The article is based on a report entitled "Global Media & Entertainment Market Forecast, 2004-2012", produced by Strategy Analytics. While the report is not available online, a brief summary is. And that's all we'll need to address the Variety story.
The summary states that in 2007, online & mobile revenues were 9.2% of the global media & entertainment revenues. And there is nothing in the summary to suggest that for any particular sector (like filmed entertainment) online & mobile exceeded traditional revenue.
Some key points:
- Variety states that for 2008, there was $90 billion in revenue from online & mobile sources for media & entertainment, and $83.1 billion in revenue for global filmed entertainment.
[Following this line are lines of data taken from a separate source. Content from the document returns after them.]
{"compound": "4H-SiC", "space_group": "P63mc", "system": "interstitial Au", "method": "DFT (r2SCAN)", "remark": "the guest may have taken a host atom's site", "nearest-neighbour Au–C distance, charge state +2 [Å]": 2.06}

With DFT-HSE06, we obtain for TaMoNb$_4$W$_6$ (#139) a bulk modulus K of 263 GPa. With DFT-PBEsol, we obtain for Na2CdSnS3Se (Cm) a bulk modulus K of 34 GPa.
r²SCAN+U shifted to the HSE06 gap run on monoclinic FeGa2VO6 (C2/c) finished: computed absorption threshold measured from the band-gap energy = 0.19 eV, energy at which direct absorption first reaches 10 per micrometre = 2.69 eV, direct absorption coefficient at 589 nm = 0.00 per μm, ideal solar cell efficiency η (thickness L = 0.5 μm, direct absorption) = 21.1 %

First-principles data

Crystal	Symmetry	System	Theory	Remark	Result
Be2SSe	I-42d	-3% biaxial strain in the (100) plane	PBEsol+D3(BJ)	-	mean atomic volume 14.5 Å3/atom
Mg2MnPN4	Fmm2	-	GGA-PBEsol	-	aggregate shear-wave velocity VS 4.652 km/s; θD from elastic constants 695.1 K
SO3	Ama2	-	r2SCAN+D3(BJ)	-	effective mass of electrons 0.73 m_e
C12H6Se6	C2/c	-	optB86b-vdW	-	effective mass of electrons 2.26 m_e
CoPSe	P21/c	+2.4% biaxial strain in the (100) plane	HSEsol	-	theoretical lowest direct band-gap energy E_dir 1.376 eV
Ag6GeSO8	I41/amd	+4.5% shear strain between [100] and [001]	SCAN+rVV10	-	strain energy per atom 2.509 meV per atom; shear stress 1.377 GPa
MgTaAu6	P4/mmm	-	r²SCAN	-	mean atomic volume 17.6 Å3/atom
CaSnC2O6	R-3	+3% biaxial strain in the (0001) plane, other dimensions held	HSE	-	mean NN distance 1.535 angstrom; shortest center-to-vertex distance in the O coordination polyhedron 1.291 angstrom; longest O bond length in the first coordination shell 1.291 angstrom
InGaAl5Sb7 (indium gallium aluminum antimonide)	R3m	-	GGA-PBEsol	-	elastic modulus C33 99.83 GPa; elastic modulus C44 24.53 GPa; Poisson's ratio from the Hill-averaged bulk and shear moduli 0.271; empirical-model Hv 4.206 GPa; aggregate compressional wave velocity VP 4.365 km/s; aggregate shear-wave velocity VS 2.445 km/s
CuMn2O4 (copper manganese oxide)	Fd-3m	spins parallel	AM05	-	density of states within about 0.4 eV of the Fermi energy 0.420 states/eV per atom; spin polarization near the Fermi level -81.70 %; largest on-site spin moment 2.265 Bohr magnetons
ScIn3S6	R32	R32 order with 38% unlike pairs	r²SCAN	-	energy per atom referenced to the R3 atomic arrangement -0.465 meV per atom
RaMoF6 (radium molybdenum fluoride)	R-3m	-2% biaxial strain in the (11-20) plane	r2SCANh	-	largest on-site spin moment 1.712 Bohr magnetons
Ca4CdSn2	R-3m	at 2 GPa	r²SCAN	-	mean atomic volume 29.9 Å3/atom
YHCl2	P63/mmc	-0.5% uniaxial strain along [1-100]	DFT-LDA	-	effective mass of electrons 0.71 m_e
Sr4Ru2CoNiSi4	P1	-	r²SCAN	doubtful: a label or description may not fit the structure that was computed	unit-cell parameter c 9.731 angstrom
BeMg3TeS3	Amm2	-	PET-OMAD-S+D3(BJ) (machine-learned potential)	-	lowest ω_opt(Γ) (< 0 if imaginary) 64.23 cm⁻¹
TiS2 (titanium sulfide)	-	sheet, +3% biaxial strain in its plane	SevenNet-l3i5 (machine-learned potential)	-	strain energy per atom 15.94 meV per atom; mean in-plane stress (σxx + σyy)/2 (negative in compression) 2.368 N/m
CsRbMnCl4Br2	I-4m2	-	r²SCAN	-	effective mass of electrons 0.82 m_e
PbLaN (lead lanthanum nitride)	P4/nmm	-	SG4	-	mean atomic volume 24.8 Å3/atom
CaCoRuGe2 (calcium cobalt ruthenium germanide)	I-4m2	+1.6% uniaxial strain along [001]	r²SCAN	-	average transverse strain -0.421 %
gray As	R-3m	+1% uniaxial strain along [1-100]	rVV10	-	lowest ω_opt(Γ) (< 0 if imaginary) 173.0 cm⁻¹
Mn2Au3 intermetallic	I4/mmm	+2% biaxial strain in the (001) plane	DFT-LDA	-	net magnetization 1.56 μ_B/atom
CdZnS2 (cadmium zinc sulfide)	P3m1	-	GGA-PBEsol	-	effective mass of electrons 0.14 m_e
Mn3CuAl4 intermetallic	Pmmm	+2.4% biaxial strain in the (001) plane	BLYP	-	net magnetization 0.67 μ_B/atom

First-principles data

LuScSi$_2$O$_7$ (C2/c), C2-ordered, unlike-pair fraction 33% | DFT-PBEsol (remark: doubtful: a label or description may not fit the structure that was computed) | energy difference ΔE with respect to the C2 arrangement having 100% dissimilar-atom pairs: 9.074 meV per atom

Computed values

| Compound | Space group | Functional | States at Fermi level with spin-orbit coupling [per eV per atom] |
|---|---|---|---|
| Ca4PdAu2 | R-3m | DFT (r2SCAN) | 0.62 |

{"compound": "HfSeTe", "space_group": "C2/m, no. 12", "method": "SCAN+rVV10", "atomic volume [Å^3/atom]": 28.1}
{"compound": "CdIn₂Se₂Te₂", "space_group": "C2, no. 5", "method": "DFT-HSE06", "atomic volume [Å^3/atom]": 33.1}
{"compound": "CaCu₂Mg₂", "space_group": "I4/mmm, no. 139", "method": "DFT-HSE06", "atomic volume [Å^3/atom]": 21.2}
{"compound": "AgF₂K", "space_group": "P6₃/mmc, no. 194", "method": "r2SCAN+D3(BJ)", "atomic volume [Å^3/atom]": 16.1}
{"compound": "GeSi₃", "space_group": "P-4m2, no. 115", "system": "6 GPa", "method": "DFT-PBEsol", "atomic volume [Å^3/atom]": 19.6}
{"compound": "FeRuIr6", "space_group": "Cmmm", "method": "mBEEF", "remark": "not the ground state; doubtful", "atomic volume [Å^3/atom]": 13.4}
{"compound": "Al₂As₆BGa₃", "space_group": "P3m1, no. 156", "system": "-0.8% biaxial strain parallel to (0001)", "method": "DFT-r2SCAN", "atomic volume [Å^3/atom]": 21.1}
{"compound": "palladium silicide", "space_group": "Fm-3m, no. 225", "method": "optB86b-vdW", "atomic volume [Å^3/atom]": 15.4, "measured": "Pd2Si (P-62m): volume = 13.94 Å³/atom (diffraction)"}
{"compound": "Cd₆SeTe₅", "space_group": "Cm, no. 8", "system": "+2.25% biaxial strain parallel to (010)", "method": "bond-order (force field)", "atomic volume [Å^3/atom]": 33.7}
{"compound": "HfO₆Sn₂", "space_group": "P-31m, no. 162", "system": "uniaxially strained by +2.4% along [0001]", "method": "DFT-HSE06", "atomic volume [Å^3/atom]": 12.2}
{"compound": "LiPtScSn", "space_group": "F-43m, no. 216", "system": "+2% biaxial strain parallel to (001)", "method": "MACE-MPA-0 (machine-learned potential)", "atomic volume [Å^3/atom]": 17.5}
{"compound": "BPt₂", "space_group": "P6₃/mmc, no. 194", "system": "+0.75% biaxial strain parallel to (0001)", "method": "r2SCAN+SOC", "atomic volume [Å^3/atom]": 12.9}
{"compound": "As₂Nb₅P₃", "space_group": "P-6m2, no. 187", "method": "DFT (LDA)", "atomic volume [Å^3/atom]": 16.1}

- However, it is clear from the summary that "media & entertainment" includes revenue for music, games, and other media in addition to movies. Of perhaps greater interest, note also that the summary makes clear that advertising is included within the definition of "media".
- So that $90 billion in online/mobile includes revenue for music, games, and advertising. So it cannot be compared to the $83.1 billion for filmed entertainment -- apples vs oranges.
- The abstract predicts that by 2012, online/mobile revenue will represent 17.3% of total media & entertainment revenue; that means that "traditional" distribution will still be 82.7% of revenues.
If I am able to obtain a copy of Strategy Analytics' report (at reasonable cost), I will report further.